Table 4 and 5 show that the proposed algorithm performs favorably against the state-of-the-art trackers with more than 10% gains in both overlap success and distance precision rate. Among the other correlation trackers, the KCF method performs well due to the robustness of kernelized correlation filters. The DSST and MUSTer trackers update the translation filters by taking the scale changes into consideration. We observe that such an update scheme does not perform well on these challenging sequences as slight inaccuracy in scale estimation causes significant performance loss of the translation filter and the detection module. The MUSTer tracker is sensitive to false positive detections and thus fails to track target objects.

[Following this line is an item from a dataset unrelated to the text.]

Crystal	Symmetry	System	Theory	Remark	Result
B1 Mg1	R-3m, no. 166	(11-20) surface plane, 6.2 Å film	r²SCAN	-	surface energy per unit area 1.7 J/m2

We show the qualitative tracking results on four challenging sequences in Fig. 19 and compare their center location error in Fig. 20. Figure 19 shows that correlation trackers without re-detection modules (e.g., KCF, STC and DSST) are unable to recover target objects from heavy occlusion (boxing1, boxing2, and ped1). We compare our approach with the MUSTer and TLD trackers in greater details. In the boxing1 sequence, the target boxer in blue is occluded by the other boxer and ropes. The MUSTer tracker uses a pool of local key-point features as the long-term memory of target appearance and fails to handle heavy occlusion as few reliable key points are detected in such case. For the TLD tracker, the detector is learned on the thresholded intensity features, which are less discriminative in representing the target undergoing fast motion and frequent occlusion. In the boxing2 sequence, the MUSTer tracker aggressively updates the detector online and yields a false positive detection in the 400th frame. This false positive detection inaccurately reinitializes the tracking component and causes rapid performance loss of both the tracker and detector in subsequent frames. Instead, our tracker alleviates the noisy update problem through a conservative update scheme and thus increases tracking precision. In the ped1 sequence, the MUSTer tracker does not estimate scale correctly at the beginning of the sequence. The errors in scale estimation get accumulated in subsequent frames and adversely affects the translation estimation and the long-term memory module. Our method updates the translation and scale filters independently and does not from such error accumulation. For the rocky sequence, parts of the target object are similar to the tree branches in the background due to low image resolution. As such, false positive detections cause both the MUSTer and TLD trackers to lose the target object.

Fig. 20
figure 20

Quantitative results in center location error on the four challenging sequences in Fig. 19. Our method performs favorably against the compared trackers

Overall, the proposed tracker effectively exploits multiple correlation filters for robust object tracking. Both the qualitative (Fig. 19) and quantitative (Fig. 20) results demonstrate that the proposed tracking algorithm performs favorably against the state-of-the-art trackers.

7 Conclusion

In this paper, we propose an effective algorithm for robust object tracking. Building on the recent success of correlation filter based tracking algorithm, we extended it in several aspects. First, we address the stability-adaptivity dilemma by exploiting three correlation filters: (1) translation filter, (2) scale filter, and (3) long-term filter. These three filters work collaboratively to capture both the short-term and long-term memory of target object appearance. Second, we propose to learn correlation filter using HOI features in addition to the commonly used HOG features for improving localization accuracy. We further investigate the appropriate size of surrounding context and learning rates to improve the tracking performance. Third, we explicitly handle tracking failures by incrementally learning an online detector to recover the targets. We provide a comprehensive ablation study to justify our design choices and understand the trade-off. Extensive experimental results show that the proposed algorithm performs favorably against the state-of-the-art methods in terms of efficiency, accuracy, and robustness.